Understanding generative AI and its applications
Generative AI is a type of artificial intelligence technology that has the ability to produce various types of content, such as text, imagery, audio, and synthetic data. In this lesson, we will delve deeper into the concept of generative AI and explore its applications.
Dr. Gwendolyn Stripling, an artificial intelligence technical curriculum developer at Google Cloud, introduces generative AI as a discipline within computer science that focuses on the creation of intelligent systems capable of reasoning, learning, and acting autonomously. It aims to build machines that can think and act like humans.
Discriminative models vs. generative models
To understand generative AI better, it is important to differentiate between discriminative models and generative models. Discriminative models are used for classification or prediction tasks. They learn the relationship between features of data points and their corresponding labels. Once trained, these models can predict the label for new data points.
On the other hand, generative models generate new data instances based on a learned probability distribution of existing data. They focus on capturing the underlying structure of the data to generate new content. For example, a generative language model can take input text and output more text, an image, audio, or even decisions.
Supervised, unsupervised, and semi-supervised learning with generative models
Generative models can utilize different learning approaches, including supervised, unsupervised, and semi-supervised learning.
Supervised learning involves training a model on labeled data, where each data point has a corresponding tag or label.
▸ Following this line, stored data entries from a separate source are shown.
| Compound | Case | Theory | Remark | Result |
|---|---|---|---|---|
| α-cristobalite SiO2(101) with 4.9 Q3 silanols (single Si-OH) per nm² | reaction O-AlMe(OiPr)* → O-AlHMe* + Me2C=O (β-hydride elimination; following O-H* + AlMe2(OiPr) → O-AlMe(OiPr)* + CH4; the grafted Al is bonded to one O and one OH of the surface), 1.63 nm² slab cell | ωB97M-V//r2SCAN+rVV10 | not checked against measurements; a higher saddle may lie on the way | activation barrier 2.51 eV; reverse barrier (from the adsorbed products) 0.65 eV; overall barrier (largest rise from any state to a later one, desorption included) 2.71 eV |
| a-Si3N4 surface bearing 4.3 NH2 groups and 4.3 NH groups per nm² | reaction N-H* + GeH4 → N-GeH3* + H2, lateral cell area: 1.16 nm² | HSE06-D3(BJ)//r2SCAN+rVV10 | r2SCAN+rVV10 missed its lab check on barriers; its edge-sharing tetrahedra may be unusually reactive; one patch of a glass that a learned potential made; the slab has a lower form | activation barrier (from the adsorbed state) 1.94 eV; transition-state energy (relative to the separated reactants) 1.49 eV |
| Si(110) with H termination away from the reaction site | reaction SiH2Cl2(g) → SiHCl2* + H* (dissociative adsorption) at two top atoms that surface each other across a trough (bare Si and bare Si), 1.25 nm² slab cell | RPBE//r2SCAN+rVV10 | r2SCAN+rVV10 missed its lab check on barriers; a barrierless path may exist | activation barrier (from the adsorbed state) 0.20 eV; transition-state energy (relative to the separated reactants) 0.42 eV; reverse barrier 2.07 eV; overall barrier (largest rise from any state to a later one) 0.42 eV |
| Si(001)-(2×1):H surface with SB steps of the rebonded type, bare only at the reaction site | reaction CH3* + H* → CH4(g) (recombinative desorption) at the two atoms of the upper terrace's last dimer (Si-CH3 and Ge-H), 4.73 nm² slab cell | HSE06-D3(BJ)//r2SCAN+rVV10 with a ωB97M-V cluster correction | r2SCAN+rVV10 missed its lab check on barriers | activation barrier 2.80 eV; reverse barrier (from the adsorbed products) 1.30 eV |
| clean (110) surface of Mo | reaction BH3 → BH2* + H* (dissociative adsorption), 1.12 nm² slab cell | rev-vdW-DF2//r2SCAN+rVV10 | r2SCAN+rVV10 missed its lab check on barriers | activation barrier (from the adsorbed state) 0.39 eV; transition-state energy (relative to the separated reactants) -2.58 eV; reverse barrier 0.31 eV |
| otherwise clean Si(001)-2×1, with one C atom in the nearest like top site that isn't bonded to the site | reaction H* + H* → H2(g) (recombinative desorption) at the two atoms of one dimer (Si-H and Si-H), 2.36 nm² cell | RPBE//r2SCAN+rVV10 | r2SCAN+rVV10 missed its lab check on barriers | activation barrier 2.32 eV; reverse barrier (from the adsorbed products) 0.58 eV |
| hydroxylated (-111) surface of monoclinic HfO2, bearing 2.3 terminal and 2.3 bridging OH groups per square nanometre | reaction O-H* + O-Hf(C5H5)(NMe2)2* → (O)2Hf(C5H5)(NMe2)* + HNMe2 (later ligand exchange; following O-H* + HfCp(NMe2)3 → O-Hf(C5H5)(NMe2)2* + HNMe2; the grafted Hf is bonded to two O of the surface), 1.31 nm² slab cell | HSE06-D3(BJ)//r2SCAN+rVV10 | r2SCAN+rVV10 missed its lab check on barriers; a higher saddle may lie on the way | activation barrier 0.93 eV; reverse barrier (from the adsorbed products) 0.54 eV; overall barrier (largest rise from any state to a later one, desorption included) 0.98 eV |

This enables the model to learn from past examples and make predictions based on new data.
In contrast, unsupervised learning deals with unlabeled data, where there are no predefined tags or labels. The goal of unsupervised learning is to discover patterns and groupings within the data, without specific guidance on what to look for.
Semi-supervised learning combines elements of both supervised and unsupervised learning. It involves training a model on a small amount of labeled data and a large amount of unlabeled data. The labeled data helps the model learn the basic concepts of the task, while the unlabeled data aids in generalization to new examples.
Understanding these different learning approaches is crucial for grasping the fundamentals of generative AI.
Introduction to large language models
Large language models play a significant role in generative AI. These models are a subset of deep learning, employing artificial neural networks to process complex patterns.
Artificial neural networks, inspired by the human brain, consist of interconnected nodes or neurons that learn to perform tasks by processing data and making predictions. Deep learning models, including large language models, typically have multiple layers of neurons, enabling them to learn intricate patterns compared to traditional machine learning models.
Large language models can process both labeled and unlabeled data, making them suitable for various learning scenarios. They can generate novel combinations of text, providing natural-sounding language outputs.
Generative AI, as a discipline within artificial intelligence, focuses on creating intelligent systems that can generate new content based on learned patterns. Discriminative models classify or predict labels, while generative models generate new instances of data.
Generative models can utilize supervised, unsupervised, or semi-supervised learning approaches to train on labeled or unlabeled data. Large language models, a subset of deep learning, excel at processing complex patterns in text.
By understanding these concepts, you are building a strong foundation for further exploration of generative AI and its practical applications.